SUPPLIED TEXT:
‘Punk’ Academics, ‘Jam’ Academics, and the ‘Culture Industry’

This morning a couple of weird thoughts began to criss-cross in my mind that linked ‘punk’ academics, jam bands, and Theodore Adorno.  In the end, I began to see the political edge of the digital humanities in opposing what Adorno and Horkheimer call the “culture industry.”

To start off, I was reading Adorno and Horkheimer’s “The Culture Industry: Enlightenment as mass deception” essay and thinking about ways for humanist academics to fight the totalizing power of late capital and the culture industries in the age of new media.  Not too heavy, huh?

Then I noticed a great link on twitter about an archive of electroacoustic music being distributed via torrent.  I replied that etree.org is another great site that is distributing music via torrent for all sorts of bands in the ‘jam music’ scene, most notably Phish but also Dave Matthews, String Cheese Incident, etc.  All of these bands have a liberal taping policy that allows fans to tape their live performances and the distribute them non-commercially.  (Another example of this is the Live Music archive over at archive.org, also run by etree.org)

WORK INSTRUCTIONS:
In the post on punk and jam academics, what does the liberal taping policy of the jam bands allow fans to do?

THE DATA:

Neither calculated nor measured, every value below is a machine-learned model's estimate of what the named method would find. Some random noise has been added.

For a system consisting of the Al(111)-on-MgB-ended MgB<sub>2</sub>(10-14) (aluminium diboride structure) interface carrying 3.9 C atoms per square nanometre (remark: this method has passed no lab check, and failed one on pairs that react), the ML-r2SCAN+rVV10 relaxed interfacial work of separation is 2.2 J/m².
The ML-r2SCAN+rVV10 work of separation (relaxed separated slabs minus the joined interface, per unit area, with the impurity on its preferred side) for the Ga(010)/CoSi(001) (FeSi structure) boundary decorated with 11.5 atoms/nm² of F (remark: this method has passed no lab check, and failed one on pairs that react) is 1.4 J/m².
The ML-r2SCAN+rVV10 data give the relaxed interfacial work of separation for the Rh(111)/ZrO<sub>2</sub>(-111) (baddeleyite structure) junction incorporating C impurities at 3.8e14 cm⁻² (remark: this method failed a lab check: a work of adhesion's change between two substrates) as about 1.2 J/m².
The ML-DFT (r2SCAN) prediction for the work of adhesion (energy per area to part the interface into relaxed surfaces, leaving the impurity where the energy is lower) of the Cd(0001)-on-MoSi<sub>2</sub>(110) (molybdenum disilicide structure) interface carrying B at a coverage of 0.57 ML (remark: not checked against measurements) is about 1.29 J/m².
The ML-DFT (r2SCAN) value of the separation energy per unit area (after relaxation, impurity kept on the side that minimizes the energy) for Rh(111) on Ga<sub>2</sub>O<sub>3</sub>(100) (β-gallia structure) with Si at 0.61 monolayer coverage where the two meet (remark: not checked against measurements) is 0.04 J/m².
At the ML-DFT (r2SCAN) level, the relaxed work of separation (cost per unit area of detaching the film, with the impurity on the more favourable face) for Hf(0001) on ZrO<sub>2</sub>(210) (polar orthorhombic hafnia structure) with Cl at an areal density of 9.5 nm^-2 trapped beneath the film (remark: not checked against measurements) is about 0.1 J/m².
System: the interface between Sn(100) and Al-ended V<sub>2</sub>AlC(0001) (211 MAX structure) containing a sheet density of 8.7e14 O atoms per cm² (remark: this method has passed no lab check, and failed one on pairs that react); functional: ML-r2SCAN+rVV10; work of separation: 0.69 J/m².
Entry for NiSi(111) (MnP structure) covered first with Cl at 0.44 monolayer coverage and then with NiAl(110) (remark: not checked against measurements): ML-DFT (r2SCAN) impurity-modified work of separation = 0.2 J/m².

Rough figures, taken from calculations and perturbed at random

crystal	case	theory	remark	result
low quartz (SiO2)	Mg–vacancy complex (Mg_Si–Vac_O)	approximate DFT-HSE06	the host may rearrange around Mg_Si(0)	pair binding energy for neutral pair from neutral constituents (positive = bound) 5.56 eV
diamond cubic Si	Se–Si complex (Se_Si–Si_i)	approximate DFT-HSE06	Se_Si–Si_i(0) has rearranged away from the named sites	pair binding energy for E_F at the VBM (positive = bound) 0.66 eV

Estimated by a model fitted to DFT

When Fd-3m SrPd2(100) on R-3 BiI3(01-12) is calculated with estimated r2SCAN+rVV10 (remark: this method failed a lab check: work of separation), the work of separation is 1.74 J/m².
We ran estimated r2SCAN+rVV10 on cubic CuI (100)/BaZnO2 (10-12) and found that its work of separation is 0.83 J/m².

Estimated by a model fitted to DFT

compound	symmetry	system	method	result
zinc-blende GaP	-	complex of Cd substituting for Ga and F in place of one P atom	ML-predicted HSE06	fixed-charge binding energy (q = 0) 1.11 eV
β-Ga2O3	C2/m	W-on-Ga substitution adjacent to one F atom in place of a host O atom	estimated HSE06	binding energy (positive if they attract) (between neutral defects) 0.08 eV
C	Fd-3m	nearest-neighbour configuration of substitutional Si on the C site and a single C interstitial	ML-HSE06	charge-neutral pair binding energy 1.21 eV
corundum (Al2O3)	-	Cl_O-Nb_Al pair	estimated HSE06	binding energy of the complex formed via Cl_O(+1) + Nb_Al(0) → Cl_O–Nb_Al(+1) 0.44 eV
β-Si3N4	-	interstitial Be next to interstitial Be	surrogate HSE06	complex binding energy, Be_i(-2) + Be_i(0) → Be_i–Be_i(-2) 1.83 eV
monoclinic HfO2	P21/c	S_O-Cr_i complex	surrogate HSE06	binding energy (positive if they attract) (Fermi level at the host's own trapped hole's level) -5 eV
zinc-blende SiGe	F-43m	Ca_Si-Mg_Si complex, an ordered alloy	ML-HSE06	binding energy for E_F pinned at the conduction band's bottom -0.95 eV
zinc-blende CdTe	-	complex of Ba replacing a Cd atom and Se at a Te site	ML-estimated HSE06	binding energy evaluated at the valence band's top 0.31 eV
diamond-cubic Ge	Fd-3m	complex of one Bi atom in place of a host Ge atom and Na at an interstitial site at nearest-neighbour separation	surrogate HSE06	binding energy (positive if they attract) (Bi_Ge(+1) + Na_i(+1) + 2 e⁻ → Bi_Ge–Na_i(0)) 0.08 eV
monoclinic ZrO2	P21/c	tin on the zirconium site paired with a strontium atom occupying a zirconium site	ML-estimated HSE06	stabilization energy of the pair in Sn_Zr(0) + Sr_Zr(-2) → Sn_Zr–Sr_Zr(-2) 0.24 eV
bixbyite In2O3	-	nearest-neighbour pair of a vacant O site and Be substituting for In	ML-predicted HSE06	reaction energy gain for Be_In(0) + v_O(+2) → Be_In–v_O(+2) 1.12 eV
sinoite (Si2N2O)	-	Y occupying one Si site immediately neighbouring substitutional I on the O site	estimated HSE06	pair binding energy (I_O(+1) + Y_Si(+1) → I_O–Y_Si(+2)) 2.21 eV
wurtzite GaN	P63mc	nearest-neighbor pair of interstitial N and a Cu atom occupying a Ga site	ML-predicted HSE06	stabilization energy of the pair in Cu_Ga(-1) + N_i(+1) → Cu_Ga–N_i(0) 1.9 eV
zincite (ZnO)	-	carbon atom occupying an oxygen site next to a vacant oxygen site	estimated HSE06	fixed-charge binding energy (q = +2) 0.29 eV
cubic ZnSe	-	nearest-neighbour configuration of Ca substituting for Zn and one Cd atom in place of a host Zn atom	ML-estimated HSE06	E_B (neutral) 0.03 eV
wurtzite AlN	P63mc	1NN complex of Y on the Al sublattice with the Br-on-N substitution	ML-predicted HSE06	E_B (neutral) 0.33 eV
2H-WS2	P63/mmc	Ca on W's site next to interstitial Cl	ML-estimated HSE06	binding energy for Ca_W(-1) + Cl_i(+1) → Ca_W–Cl_i(0) 1.48 eV
Hf0.5Zr0.5O2 in hafnia's polar orthorhombic form, with Hf and Zr in alternate (001) planes	-	nearest-neighbour pair of a single Sc atom replacing Hf and Cu substituting for Zr	ML-estimated HSE06	binding energy when E_F lies at the host's own trapped hole's level 0.75 eV
cuprite (Cu2O)	-	complex of Mg occupying one Cu site and substitutional Sr on the Cu site at nearest-neighbour separation	ML-HSE06	binding energy (positive if they attract) (Mg_Cu(-1) + Sr_Cu(+1) → Mg_Cu–Sr_Cu(0)) 0.88 eV
hexagonal La2O3	-	Be occupying one La site directly beside one Si atom in place of a host La atom	surrogate HSE06	binding energy for Be_La(-1) + Si_La(-1) → Be_La–Si_La(-2) 0.46 eV
litharge-type SnO	-	C atom occupying a Sn site paired with a Cd_Sn substitution	surrogate HSE06	charge-neutral pair binding energy 0.81 eV
ceria (CeO2)	-	substitutional niobium on the cerium site next to vanadium at an interstitial site	estimated HSE	binding energy (positive if they attract) (Nb_Ce(0) + vanadium_i(0) → Nb_Ce–vanadium_i(0)) 1.09 eV
3C-SiC	-	single Mn interstitial directly beside one Pd atom in place of a host Si atom	estimated HSE06	neutral binding energy 2.98 eV
zinc-blende InP	-	Cd on In's site next to Ga on In's site	ML-HSE06	charge-neutral pair binding energy 0.01 eV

Estimated by a model fitted to DFT

Task: estimate the ML-r2SCAN+rVV10 result for Fm-3m Co(110) on C2/c LiTa3O8(110) (remark: this method failed a lab check: work of separation).
Answer: ideal work of separation 0.7 J/m²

Machine-learning estimates, not calculations

Task: estimate the ML-DFT-HSE06 result for B on Ga's site next to Ti on Ga's site in wurtzite GaN (P63mc) (remark: shallow levels aren't counted).
Answer: transition level above valence band (+1/0) 2.8 eV

Q: What does ML-DFT-HSE06 give for a silver–nitrogen defect pair (Ag(Si)–N(i)) in diamond cubic Si (remark: shallow levels aren't counted)?
A: The transition level above valence band (0/-1) is 0.78 eV.

Task: estimate the ML-DFT-HSE06 result for Al on C's site next to interstitial Cl in C (Fd-3m) (remark: shallow levels aren't counted).
Answer: transition level above valence band (+2/+1) 0.14 eV

Q: What does ML-DFT-HSE06 give for an indium–selenium defect pair (In(Al)–Se(O)) in α-Al2O3 (No. 167) (remark: shallow levels aren't counted)?
A: The transition level above valence band (0/-2) is 7.43 eV.

Task: estimate the ML-estimated DFT-HSE06 result for the complex formed by an interstitial lithium atom and an interstitial vanadium atom in monoclinic HfO2 (remark: shallow levels aren't counted).
Answer: transition level above valence band (-1/-2) 5.63 eV

Q: What does ML-estimated DFT-HSE06 give for a chlorine–nitrogen defect pair (Cl(i)–N(i)) in 4H-SiC (remark: shallow levels aren't counted)?
A: The transition level above valence band (0/-2) is 3.13 eV.

Q: What does estimated DFT-HSE06 give for B on Al's site next to interstitial Al in wurtzite AlN (P63mc) (remark: shallow levels aren't counted)?
A: The transition level above valence band (+3/+2) is 3.23 eV.

Task: estimate the estimated DFT-HSE06 result for a boron–titanium defect pair (B(Zr)–Ti(Hf)) in ZrHfO4 (No. 7) (ordered mixed crystal) (remark: shallow levels aren't counted).
Answer: transition level above valence band (-3/-4) 5.56 eV

Task: estimate the estimated DFT-HSE06 result for an antimony–titanium defect pair (Sb(Ga)–Ti(Ga)) in monoclinic Ga2O3 (remark: shallow levels aren't counted).
Answer: transition level above valence band (+3/+2) 2.94 eV

Q: What does ML-predicted DFT-HSE06 give for a nitrogen–vacancy defect pair (N(O)–V(Si)) in sinoite (Si2N2O) (remark: shallow levels aren't counted)?
A: The transition level above valence band (-3/-4) is 5.14 eV.

Task: estimate the ML-predicted DFT-HSE06 result for a copper–manganese defect pair (Cu(Ti)–Mn(Ti)) in anatase TiO2 (remark: shallow levels aren't counted).
Answer: transition level above valence band (-1/-2) 1.8 eV

Task: estimate the estimated DFT-HSE06 result for a gallium–lanthanum defect pair (Ga(In)–La(In)) in bixbyite In2O3 (No. 206) (remark: shallow levels aren't counted).
Answer: transition level above valence band (+1/0) 0.6 eV

Q: What does estimated DFT-HSE06 give for Li on Zr's site next to Nb on Zr's site in monoclinic ZrO2 (P21/c) (remark: shallow levels aren't counted)?
A: The transition level above valence band (0/-2) is 1.5 eV.

Q: What does ML-estimated DFT-HSE06 give for a phosphorus–sodium defect pair (P(Ga)–Na(i)) in zinc blende GaAs (No. 216) (remark: shallow levels aren't counted)?
A: The transition level above valence band (+3/+1) is 0.32 eV.

Task: estimate the ML-estimated DFT-HSE06 result for a niobium–tantalum defect pair (Nb(In)–Ta(In)) in CuAu-type GaInAs2 (ordered mixed crystal) (remark: shallow levels aren't counted).
Answer: transition level above valence band (+2/+1) 0.31 eV

Task: estimate the estimated DFT-HSE06 result for an arsenic–lithium defect pair (As(Si)–Li(i)) in zinc blende SiGe (No. 216) (ordered mixed crystal) (remark: shallow levels aren't counted).
Answer: transition level above valence band (+2/0) 0.84 eV

Q: What does estimated DFT-HSE06 give for a lanthanum–selenium defect pair (La(Mo)–Se(S)) in molybdenite (MoS2) (No. 194) (remark: shallow levels aren't counted)?
A: The transition level above valence band (+1/0) is 0.12 eV.

Q: What does estimated DFT-HSE06 give for a chlorine–molybdenum defect pair (Cl(As)–Mo(B)) in c-BAs (remark: shallow levels aren't counted)?
A: The transition level above valence band (+1/0) is 1.2 eV.

Q: What does estimated DFT-HSE06 give for a germanium–chromium defect pair (Ge(La)–Cr(i)) in hexagonal La2O3 (remark: shallow levels aren't counted)?
A: The transition level above valence band (-1/-3) is 4.37 eV.

Q: What does ML-estimated DFT-HSE06 give for a copper–silicon defect pair (Cu(Ge)–Si(Ge)) in diamond-cubic Ge (remark: shallow levels aren't counted)?
A: The transition level above valence band (-1/-3) is 0.6 eV.

Task: estimate the ML-DFT-HSE06 result for a boron–zirconium defect pair (B(Y)–Zr(Y)) in cubic Y2O3 (No. 206) (remark: shallow levels aren't counted).
Answer: transition level above valence band (-1/-2) 5.45 eV

Q: What does ML-predicted DFT-HSE06 give for a carbon–chromium defect pair (C(i)–Cr(i)) in h-BN (remark: shallow levels aren't counted)?
A: The transition level above valence band (+2/+1) is 0.49 eV.

Task: estimate the ML-estimated DFT-HSE06 result for a lanthanum–vacancy defect pair (La(Hf)–V(Si)) in hafnon (HfSiO4) (remark: shallow levels aren't counted).
Answer: transition level above valence band (0/-1) 1.2 eV

Q: What does ML-DFT-HSE06 give for a copper–oxygen defect pair (Cu(i)–O(i)) in low quartz (SiO2) (remark: shallow levels aren't counted)?
A: The transition level above valence band (+1/0) is 2.85 eV.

Machine-learning estimates, not calculations

formula  space group  system  method  result
alpha-Ge  -  Lu on Ge's site next to P on Ge's site  surrogate HSE06  complex binding energy for total charge 0 0.87 eV
cuprite (Cu2O)  -  nearest-neighbour pair of an extra Fe atom between lattice sites and Sr at a site normally held by Cu  ML-HSE06  binding energy (positive if they attract) (Fermi level at the valence band's top) -0.82 eV
monoclinic Ga2O3  -  La_Ga substitutional defect and a single F atom replacing O on neighbouring sites  ML-estimated HSE06  charge-conserving binding energy for F_O(+1) + La_Ga(0) → F_O–La_Ga(+1) 0.25 eV
w-AlN  -  nearest-neighbour configuration of Y occupying one Al site and one O atom in an interstitial position  ML-estimated HSE06  E_B (neutral) 0.57 eV
4H-SiC  P63mc  nearest-neighbour pair of the C_i defect and one Zn atom in place of a host Si atom  estimated HSE06  binding energy for E_F pinned at the valence band's top 2.58 eV
C  Fd-3m  Sr on C's site next to interstitial H  ML-estimated HSE06  binding energy (positive if they attract) (Sr_C(0) + H_i(0) → Sr_C–H_i(0)) 3.66 eV
quartz (SiO2)  P3221  Ge on Si's site next to interstitial Cr  surrogate HSE06  binding energy in the neutral charge state 0.92 eV
ceria (CeO2)  Fm-3m  nearest-neighbor pair of a Sc atom occupying a Ce site and substitutional Be on the Ce sublattice  ML-HSE06  E_B (neutral) 0.89 eV
rutile SnO2  -  chlorine atom at an interstitial site beside nitrogen at an oxygen site  ML-estimated HSE06  binding energy (positive if they attract) (N_O(0) + Cl_i(+1) → N_O–Cl_i(+1)) 0.39 eV
monoclinic ZrO2  P21/c  O_Zr-N_i pair  surrogate HSE06  complex binding energy for total charge +4 1.32 eV
silicon  -  extra, interstitial Si atom beside an extra, interstitial Cu atom  surrogate HSE06  binding energy (positive if they attract) (between neutral defects) 1.43 eV
HfZrO4  Pc  one Sr atom in place of a host Hf atom as a nearest neighbour of Re substituting for Zr, an ordered alloy  surrogate HSE06  binding energy at E_F = the host's own trapped hole's level -0.83 eV
rutile GeO2  -  nearest-neighbor pair of silicon replacing a germanium atom and substitutional carbon on the oxygen sublattice  ML-predicted HSE06  binding energy for C_O(-2) + Si_Ge(0) → C_O–Si_Ge(-2) -0.15 eV
ferroelectric orthorhombic HfO2  -  Cu replacing a Hf atom next to Sr replacing a Hf atom  surrogate HSE06  binding energy (positive if they attract) (Cu_Hf(-1) + Sr_Hf(-1) → Cu_Hf–Sr_Hf(-2)) 1.27 eV
β-Si3N4  P63/m  Hf_Si substitution paired with interstitial K  estimated HSE06  binding energy, neutral complex from neutral partners 1.76 eV
bixbyite In2O3  Ia-3  nearest-neighbour configuration of S at a site normally held by O and Zr at a site normally held by In  ML-estimated HSE06  complex binding energy for total charge +7 -1.63 eV
bulk hexagonal BN  -  first-neighbour pair formed by Mg at a site normally held by B and C occupying one B site  ML-HSE06  binding energy evaluated at mid-gap 1.95 eV
InGaZnO4  P2/m  Ca on Zn's site next to K on Zn's site, an ordered alloy  estimated HSE06  binding energy with pair and constituents neutral 0.12 eV
rutile TiO2  -  missing Ti atom paired with an extra, interstitial Co atom  estimated HSE06  reaction energy gain for v_Ti(0) + Co_i(+3) → v_Ti–Co_i(+3) 1.25 eV
bixbyite Sc2O3  -  nitrogen atom occupying an oxygen site next to a P_Sc substitution  estimated HSE06  binding energy (positive if they attract) (N_O(+4) + P_Sc(+2) → N_O–P_Sc(+6)) -0.45 eV
wurtzite GaN  -  F_N-Ti_Ga complex  ML-HSE06  reaction energy gain for F_N(0) + Ti_Ga(+1) → F_N–Ti_Ga(+1) 0.53 eV
tetragonal SrTiO3  -  substitutional magnesium on the titanium sublattice beside carbon substituting for strontium  ML-estimated HSE06  energy released by the reaction C_Sr(0) + Mg_Ti(-2) → C_Sr–Mg_Ti(-2) 0.38 eV
zinc-blende InP  -  Mg on In's site next to interstitial In  surrogate HSE06  pair binding energy (Mg_In(-1) + In_i(+3) → Mg_In–In_i(+2)) 1.68 eV
α-Al2O3  R-3c  complex of a Be_i interstitial and a Ni_i interstitial  surrogate HSE06  binding energy (positive if they attract) (Fermi level at the conduction band's bottom) 0.88 eV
These calculated values have been blurred a little, so none is exact.

We consider Si at the Hf position paired with F at the O position in monoclinic ordered Hf0.5Zr0.5O2 (Pc, long-range-ordered alloy) (remark: some electrons of F_O–Si_Hf(-2) may be the host's own; some electrons of F_O–Si_Hf(-3) may be the host's own), for which the approximate PBE0 E(2-/3-) - E_VBM is about 5.58 eV.
Using approximate r²SCAN (VASP, relaxed, force limit: 0.015, k points: 4, spin orbit: False), we find that the change in electron Schottky barrier height for a-Pt0.50Si0.50/Si (contact sample 1, dopant: Sb_Si, plane 4, site 1, NN: 4 Si) is -1.1 eV.
The value we adopt for the approximate HSE06 hybrid DFT E_CBM - E(-/2-) of an O vacancy paired with F at the O position in θ-Al2O3 (C2/m) (remark: at or just beyond a band edge in HSE06) is about -1.06 eV.
Evaluating the conduction-band offset (ZnSe minus In0.25Al0.75As0.25P0.75) for the interface of In0.25Al0.75As0.25P0.75 with ZnSe on GaAs(110) (remark: this method failed a lab check: barrier for electrons) with approximate HSE06 + SOC gives -0.3 eV.
With approximate r2SCAN meta-GGA, the band offset shift (Al0.5Ga0.5As − GaAs) for Fe replacing Al or Ga at the interface of Al0.5Ga0.5As grown on GaAs(001) (1.56×10¹⁴/cm²) is 0.02 eV.
Going by approximate r2SCAN meta-GGA, the lowest energy found at a separation of 4.61 Å relative to the nearest-neighbor pair (charge state +1) for Al on Ga's site next to Si on Ga's site in InGaZnO4 (P2/m, an ordered alloy) should be about -0.04 eV.
For a system consisting of O at the C position paired with a C-on-Si antisite in zinc-blende SiC, the approximate HSE06 hybrid DFT E_CBM - E(2+/+) is about 0.98 eV.
Turning to Ta on Hf's site in HfZrO4 (Pc, an ordered alloy) (remark: some electrons of Ta_Hf(-3) may be the host's own), the approximate HSE06 hybrid DFT E(-/3-) - E_VBM amounts to about 4.63 eV.
Using approximate HSE06 hybrid DFT, we find that the energy of the substitutional solute deep inside the Si region, relative to the primary interface site for Tl in place of Ge or Si at the interface of Ge on Si(110) (1.59×10¹⁴ per cm²) is about 0.4 eV.
For C migration by the vacancy mechanism in MgO (Fm-3m, rock-salt, on O's site, paired with a vacancy of O, charge -2), the maximum saddle-point energy of jumps in which the solute moves expected from approximate r2SCAN meta-GGA is about 4.8 eV.
Question: For B migration by the vacancy mechanism in Ge (Fd-3m, diamond-cubic, on Ge's site, paired with a vacancy of Ge, charge -1) (remark: At the lowest form or the saddle a carrier is only weakly bound, and spreads over much of the supercell), what is the maximum saddle-point energy of jumps in which the solute moves in approximate HSE06 hybrid DFT? Answer: about 2.6 eV.
Estimated by a model fitted to DFT

When YbIn(100) (Pm-3m)/SrS(100) (Fm-3m) is calculated with estimated r2SCAN+rVV10 (remark: this method failed a lab check: work of separation), the work of interfacial separation is 0.7 J/m^2.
To the reader: each result here is what a machine-learned model estimates the named functional would give, not a calculation or measurement. Some random noise has been added.

[ML-predicted DFT-HSE06] The pair binding energy (neutral pair from neutral constituents, positive means attraction) for a Cr substitutional next to a Li substitutional in Ge (germanium) is about 1.3 eV.
Our ML-predicted DFT-HSE06 estimate of the binding energy (positive if they attract) (between neutral defects) for As on Si's site next to N on Ge's site in zinc-blende SiGe (F-43m, an ordered alloy) is 1.93 eV.
For the B_i defect trapped by a vacant site bordered by two Se in substitutional positions in Ge (remark: all defects neutral), the binding energy of the added interstitial at the ML-predicted DFT-HSE06 level of theory is 4.25 eV.
When Si-I containing the H interstitial attached to a vacancy with four P on neighbouring lattice sites is treated with ML-predicted DFT-HSE06, the sequential binding energy (energy with which the preformed neutral cluster holds one further neutral interstitial) is 2.1 eV.
The ML-predicted DFT-HSE06 data give the E_bind for neutral pair from neutral constituents (energy released on pairing) for a complex of a tungsten-for-silicon substitution and interstitial iron in zinc-blende SiGe (an ordered alloy) as 2.1 eV.
The association energy (neutral defects, isolated defects minus complex) for P on Ge's site next to interstitial Cr in diamond-cubic Ge (Fd-3m), according to ML-predicted DFT-HSE06, is 0.64 eV.
With exchange and correlation described by ML-predicted DFT-HSE06, the overall cluster binding energy (all species neutral, positive when more stable than the fully separated parts) for a vacancy whose nearest neighbours include two In and one Bi in diamond-cubic Ge (Fd-3m) is 3.9 eV.
Next is Au on Si's site next to interstitial F in zinc-blende SiGe (F-43m, an ordered alloy), where ML-predicted DFT-HSE06 puts the binding energy of the complex (positive = bound) for neutral defects at 0.7 eV.
The ML-predicted DFT-HSE06 result for the binding energy (positive if they attract) (between neutral defects) of the (Ag$_\text{Si}$–Sc$_\text{i}$) defect complex in Si-I is about 2.2 eV.
For the binding energy (positive if they attract) (between neutral defects) of interstitial H next to interstitial Na in diamond-cubic Ge (Fd-3m), ML-predicted DFT-HSE06 yields 0.8 eV.
Result for a Co substitutional on Si next to a Co interstitial defect in zinc blende SiGe (F-43m, #216, atomically ordered alloy), ML-predicted DFT-HSE06 level, association energy (energy cost of separating the pair) for neutral defects: 2.2 eV.
For reference, the ML-predicted DFT-HSE06 stepwise interstitial binding energy for interstitial Fe held at a monovacancy with one P substituted in its first shell in diamond cubic elemental silicon (No. 227) (remark: all defects neutral) is 4.0 eV.
Estimates for ideal, clean interfaces

Formula	Theory	Remark	W_sep [J/m²]
I-42d CaGeN2(110) on Immm RbO(011)	ML-r2SCAN+rVV10	-	0.47
Cmmm Ta5B6(010) on Im-3m Cr(111)	ML-r2SCAN+rVV10	-	4.88
orthorhombic ZrSi2(010)/orthorhombic Pd7Se4(010) interface	ML-r2SCAN+rVV10	-	3.78
tetragonal NbRu(101)/hexagonal Mg(10-10) interface	ML-r2SCAN+rVV10	-	2.73
P63/m Nb3S4(10-10) on Pnma LaYO3(100)	ML-r2SCAN+rVV10	this method failed a lab check: work of separation	1.34
hexagonal Y5Ge3(10-10)/W(110) [Im-3m] interface	ML-r2SCAN+rVV10	-	3.58
cubic TlBr(100)/SiO2(001) [I-42d] interface	ML-r2SCAN+rVV10	-	0.49
cubic YPt3(110)/trigonal SnSe2(0001) interface	ML-r2SCAN+rVV10	this method failed a lab check: work of separation	1.88
cubic Ta(111)/trigonal CaO2H2(0001) interface	ML-r2SCAN+rVV10	this method failed a lab check: work of separation	1.03
tetragonal CuAl2(101)/cubic LiTl(110) interface	ML-r2SCAN+rVV10	-	1.49
P63/mmc Ru(10-11) on Pnnm RuSb2(110)	ML-r2SCAN+rVV10	this method failed a lab check: work of separation	2.71
tetragonal InGaP2(100) [zincblende (110)]/cubic PbTe(110) interface	ML-r2SCAN+rVV10	-	0.47
tetragonal BaTe2(112)/cubic VFeSb(110) interface	ML-r2SCAN+rVV10	-	2.02
cubic CoGa(111)/hexagonal Pd2Ge(10-10) interface	ML-r2SCAN+rVV10	-	3.54
hexagonal Ni3N(10-11)/tetragonal CoSn2(101) interface	ML-r2SCAN+rVV10	-	3.4
tetragonal MnPd(101)/hexagonal Zr5Si3(10-10) interface	ML-r2SCAN+rVV10	-	3.47
tetragonal Nb3Si(100)/cubic Mo3Ga(100) interface	ML-r2SCAN+rVV10	-	5.42
P-3m1 Ba5Nb4O15(0001) on C2/c Nb2O5(100)	ML-r2SCAN+rVV10	-	0.65
Pm-3m ScRh3(100) on Fm-3m Ag(100)	ML-r2SCAN+rVV10	-	3.03
La(001)/scheelite-type CaMoO4(112) stack	ML-r2SCAN+rVV10	this method failed a lab check: a work of adhesion's change between two substrates	1.7
Pmmn Cu3Al(021) on Pm-3m Pd3Sn(100)	ML-r2SCAN+rVV10	-	3.52
Li(110)/ZrO2(101) (tetragonal zirconia type) stack	ML-r2SCAN+rVV10	this method failed a lab check: a work of adhesion's change between two substrates	1.33
hexagonal Ru(0001)/cubic Rb2PtCl6(111) interface	ML-r2SCAN+rVV10	this method failed a lab check: work of separation	0.87
trigonal Co2AlSi2(11-20)/tetragonal CdZnTe2(001) [zincblende (100)] interface	ML-r2SCAN+rVV10	this method failed a lab check: work of separation	0.91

OUTPUT OF THE EXERCISE:
It allows fans to tape the bands' live performances and distribute them non-commercially.